US motorcycle giant contracts production outside for first time

Harley-Davidson aims to have sales outside the U.S. account for half of its total by 2027.   © AP

NEW YORK -- Harley-Davidson is developing smaller motorcycles with a Chinese partner in an attempt to cultivate new markets as ridership in the U.S. and Europe stalls.

The U.S. motorcycle maker announced Wednesday that it signed an agreement with Qianjiang Motorcycle, which will produce the new model at Qianjiang plants in China. This is the first time Harley has ever contracted production out to an outside partner.

Qianjiang is a unit of leading Chinese automaker Zhejiang Geely Holding Group. It also produces bikes for Benelli Motorcycles, which Qianjiang acquired in 2005.

Harley is renowned for its black-and-orange, heavyweight motorcycles with an engine displacement of more than 600cc and price tags that can run well over $25,000. The company does most of its business in the U.S. and Europe, but younger demographics in these markets seem to be losing interest in two-wheelers, which in turn have squeezed sales.

To increase its presence in the growing Asian market, the company is looking to bolster its lineup of small and mid-size bikes with a displacement of 250cc to 400cc, with cheaper retail prices aimed at younger and novice riders. First among them will be a 338cc model to go on sale in China in 2020.

Last year U.S. President Donald Trump warned the company it could be "the beginning of the end" if it decided to produce more motorcycles overseas to avoid E.U. tariffs.
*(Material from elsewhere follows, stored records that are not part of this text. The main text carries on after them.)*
Estimates from a network trained on simulations:

ML-r2SCAN+U gives tavorite FO4PV (remark: without LO-TO splitting) a top optical phonon of 1129 cm-1.

ML-DFT-r2SCAN predicts that K2C2O4·Cu2O [C2/c] (remark: without LO-TO splitting) has a top optical phonon of 1722 cm-1.

ML-DFT-r2SCAN gives CoRh3S4F4 [P2/c] (remark: without LO-TO splitting) a top optical phonon of 465 cm-1.

ML-r2SCAN+rVV10 predicts that Mn2S5Sc2 [Cm] (remark: without LO-TO splitting) has a top optical phonon of 350 cm-1.

ML-DFT-r2SCAN gives Cs2F5Rh [Pmn2_1] (remark: without LO-TO splitting) a top optical phonon of 560 cm-1.

ML-DFT-r2SCAN gives Ba3Ra3Tm4Cl2O10F2 [P21/m] (remark: without LO-TO splitting) a top optical phonon of 644 cm-1.

ML-r2SCAN+rVV10 predicts that C4F14MnN8O6 [P-1] (remark: without LO-TO splitting) has a top optical phonon of 2074 cm-1.

ML-DFT-r2SCAN predicts that fergusonite GdNbO4 (remark: without LO-TO splitting) has a top optical phonon of 800 cm-1.

ML-DFT-r2SCAN gives In2La4Li [I-42d] (remark: without LO-TO splitting) a top optical phonon of 209 cm-1.

ML-r2SCAN+rVV10 predicts that Ba4Bi2O [I4mm] (remark: without LO-TO splitting) has a top optical phonon of 227 cm-1.

ML-r2SCANh gives BiO3Sc [Pnma] (remark: without LO-TO splitting) a top optical phonon of 639 cm-1.

ML-DFT-r2SCAN predicts that YbTmSb2Pb4O12 [P21] (remark: without LO-TO splitting) has a top optical phonon of 723 cm-1.

ML-DFT-r2SCAN gives Sr3B2N4 [P42/m] (remark: without LO-TO splitting) a top optical phonon of 1695 cm-1.

ML-DFT-HSE06 predicts that Br2Na2OTl2 [I4/mmm] (remark: without LO-TO splitting) has a top optical phonon of 374 cm-1.

ML-DFT-r2SCAN gives CuO2Rb3 [P2_1/c] (remark: without LO-TO splitting) a top optical phonon of 645 cm-1.

ML-r2SCAN+rVV10 predicts that NaMg6GaS8 [Fm-3m] (remark: without LO-TO splitting) has a top optical phonon of 365 cm-1.

ML-DFT-r2SCAN predicts that AlCuLaLi [F-43m] (remark: without LO-TO splitting) has a top optical phonon of 309 cm-1.

ML-DFT-r2SCAN predicts that Zr10ON10 [P1] (remark: without LO-TO splitting) has a top optical phonon of 590 cm-1.

ML-r2SCAN+rVV10 predicts that AlInO5Sn [Cc] (remark: without LO-TO splitting) has a top optical phonon of 794 cm-1.

ML-DFT-r2SCAN gives AlFeTi [I4mm] (remark: without LO-TO splitting) a top optical phonon of 350 cm-1.

ML-PBEsol+U gives F4Na [P2_1/c] (remark: without LO-TO splitting) a top optical phonon of 708 cm-1.

ML-DFT-r2SCAN gives BaTe2O6 [Cmcm] (remark: without LO-TO splitting) a top optical phonon of 799 cm-1.

ML-r2SCAN+rVV10 predicts that Ba2CaTe3 [Pnma] (remark: without LO-TO splitting) has a top optical phonon of 192 cm-1.

ML-DFT-r2SCAN gives As2B2InP [Fmm2] (remark: without LO-TO splitting) a top optical phonon of 734 cm-1.

ML-DFT-r2SCAN gives AsLa3S9Sn3 [I-4m2] (remark: without LO-TO splitting) a top optical phonon of 337 cm-1.

ML-DFT-r2SCAN gives CaInNaSe4Sn [C2/m] (remark: without LO-TO splitting) a top optical phonon of 213 cm-1.

ML-DFT-r2SCAN predicts that Rh2Ge3S3 [R-3] (remark: without LO-TO splitting) has a top optical phonon of 383 cm-1.

ML-DFT-r2SCAN predicts that Mg2N4WZn [I-42m] (remark: without LO-TO splitting) has a top optical phonon of 873 cm-1.

ML-DFT-r2SCAN predicts that BaBeF6Zn [P3] (remark: without LO-TO splitting) has a top optical phonon of 776 cm-1.

ML-r2SCAN+U predicts that Ag2O12RbS3Y [C2/c] (remark: without LO-TO splitting) has a top optical phonon of 1218 cm-1.

ML-r2SCAN+U predicts that CoNb2O8Sn [C2] (remark: without LO-TO splitting) has a top optical phonon of 822 cm-1.

ML-DFT-r2SCAN gives B2BeC2 [P-42_1m] (remark: without LO-TO splitting) a top optical phonon of 1281 cm-1.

Harley will continue making its larger models in the U.S. But it plans to move production of exports to China from Wisconsin to Thailand by the end of the year as a way to avoid a 25% tariff on American-made motorcycles Beijing imposed last year.

The company also aims to introduce smaller models in India, the world's largest two-wheeler market, as well as in other Asian countries. It hopes to increase sales outside the U.S. to 50% of its total by 2027, up from the roughly 40% now.